=== Problem statement ===
Exactly as given, reproduce the records in full.

=== Excerpted records ===
══════

Simulation summary

Within HSEsol, CoCl2 (space group C2/m) is found to have a calculated band gap of 3.8 eV. When CoCl2 (R-3m) is measured, the optical gap is 3.35 eV (single crystal, charge-transfer absorption edge).
niccolite (NiAs) (at 2.5 GPa) was studied in DFT-PBEsol, where its electronic density of states near the Fermi level (within about 0.2 eV) equals 0.572 states/eV per atom and its Fermi velocity averaged over the Fermi surface equals 5.325 10⁵ m/s.
Within MACE-MPA-0 (machine-learned potential), pyrochlore Lu2Hf2O7 (space group Fd-3m) (remark: without LO-TO splitting) is found to have a highest-frequency Γ mode without LO–TO splitting of 800 cm⁻¹.
Within DFT (LDA), Pd$_3$Ni$_5$ (space group #6) (+2.4% equibiaxial strain in (001)) is found to have an electronic density of states near the Fermi level (within about 0.2 eV) of 2.025 states/eV per atom, a spin polarization near the Fermi level of -78.69 % and a largest atomic spin magnetic moment of 0.723 μB.
ZnCdS2 (space group P4/mmm) was studied in PET-MAD-S 1.6 (machine-learned potential) (remark: without LO-TO splitting), where its highest-frequency Γ mode without LO–TO splitting equals 306 cm⁻¹.
Within DFT-PBE, ZrTi$_3$O$_8$ (space group #21) (under uniaxial strain of +2% in the [001] direction) is found to have a ΔE vs. the undeformed cell of 2.242 meV/atom and a uniaxial stress (tension positive) of 2.967 GPa.
zinc-blende ZnTe (+1.5% equibiaxial strain in (001)) was studied in DFT-PBE, where its mass density equals 5.353 g cm⁻³, its mean nearest-neighbor separation equals 2.690 angstrom, its minimum first-shell distance around Te equals 2.690 angstrom, its maximum distance from Te to its first-shell neighbors equals 2.690 angstrom and its perpendicular strain ε$_⊥$ along the (001) normal equals -1.609 %. Measurements on unstrained ZnTe (sphalerite type, F-43m) find a density of 5.641 g/cm³ (298 K, X-ray diffraction).
Pd$_3$Cd$_3$Sb$_2$ (space group #6) (+1% equibiaxial strain in (010)) was studied in DFT-PBEsol, where its a-axis lattice constant equals 5.477 angstrom, its lattice parameter b equals 4.415 angstrom, its c-axis lattice parameter equals 6.658 angstrom, its mass density equals 9.661 g cm⁻³, its mean nearest-neighbor separation equals 2.740 angstrom and its minimum first-shell distance around Sb equals 2.686 angstrom.
Bi$_2$FeAlO$_6$ (space group #146) (under uniaxial strain of -1% in the [0001] direction) was studied in DFT-PBEsol (remark: not the ground state), where its avg. transverse strain ε$_T$ equals 0.156 %.
SnPtS$_4$ (space group #10) was studied in DFT (r2SCAN), where its calculated band gap equals 0.9 eV.
A sheet of HgBiSe2S was studied in PW91, where its conduction band minimum below the vacuum level equals 4.6 eV.
Within DFT-PBE, ReFeCoNi (space group Pmmm) (remark: not the ground state) is found to have a formation enthalpy of 0.1 eV per atom.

══════

=== Exercise answer ===
Simulation summary

Within HSEsol, CoCl2 (space group C2/m) is found to have a calculated band gap of 3.8 eV. When CoCl2 (R-3m) is measured, the optical gap is 3.35 eV (single crystal, charge-transfer absorption edge).
niccolite (NiAs) (at 2.5 GPa) was studied in DFT-PBEsol, where its electronic density of states near the Fermi level (within about 0.2 eV) equals 0.572 states/eV per atom and its Fermi velocity averaged over the Fermi surface equals 5.325 10⁵ m/s.
Within MACE-MPA-0 (machine-learned potential), pyrochlore Lu2Hf2O7 (space group Fd-3m) (remark: without LO-TO splitting) is found to have a highest-frequency Γ mode without LO–TO splitting of 800 cm⁻¹.
Within DFT (LDA), Pd$_3$Ni$_5$ (space group #6) (+2.4% equibiaxial strain in (001)) is found to have an electronic density of states near the Fermi level (within about 0.2 eV) of 2.025 states/eV per atom, a spin polarization near the Fermi level of -78.69 % and a largest atomic spin magnetic moment of 0.723 μB.
ZnCdS2 (space group P4/mmm) was studied in PET-MAD-S 1.6 (machine-learned potential) (remark: without LO-TO splitting), where its highest-frequency Γ mode without LO–TO splitting equals 306 cm⁻¹.
Within DFT-PBE, ZrTi$_3$O$_8$ (space group #21) (under uniaxial strain of +2% in the [001] direction) is found to have a ΔE vs. the undeformed cell of 2.242 meV/atom and a uniaxial stress (tension positive) of 2.967 GPa.
zinc-blende ZnTe (+1.5% equibiaxial strain in (001)) was studied in DFT-PBE, where its mass density equals 5.353 g cm⁻³, its mean nearest-neighbor separation equals 2.690 angstrom, its minimum first-shell distance around Te equals 2.690 angstrom, its maximum distance from Te to its first-shell neighbors equals 2.690 angstrom and its perpendicular strain ε$_⊥$ along the (001) normal equals -1.609 %. Measurements on unstrained ZnTe (sphalerite type, F-43m) find a density of 5.641 g/cm³ (298 K, X-ray diffraction).
Pd$_3$Cd$_3$Sb$_2$ (space group #6) (+1% equibiaxial strain in (010)) was studied in DFT-PBEsol, where its a-axis lattice constant equals 5.477 angstrom, its lattice parameter b equals 4.415 angstrom, its c-axis lattice parameter equals 6.658 angstrom, its mass density equals 9.661 g cm⁻³, its mean nearest-neighbor separation equals 2.740 angstrom and its minimum first-shell distance around Sb equals 2.686 angstrom.
Bi$_2$FeAlO$_6$ (space group #146) (under uniaxial strain of -1% in the [0001] direction) was studied in DFT-PBEsol (remark: not the ground state), where its avg. transverse strain ε$_T$ equals 0.156 %.
SnPtS$_4$ (space group #10) was studied in DFT (r2SCAN), where its calculated band gap equals 0.9 eV.
A sheet of HgBiSe2S was studied in PW91, where its conduction band minimum below the vacuum level equals 4.6 eV.
Within DFT-PBE, ReFeCoNi (space group Pmmm) (remark: not the ground state) is found to have a formation enthalpy of 0.1 eV per atom.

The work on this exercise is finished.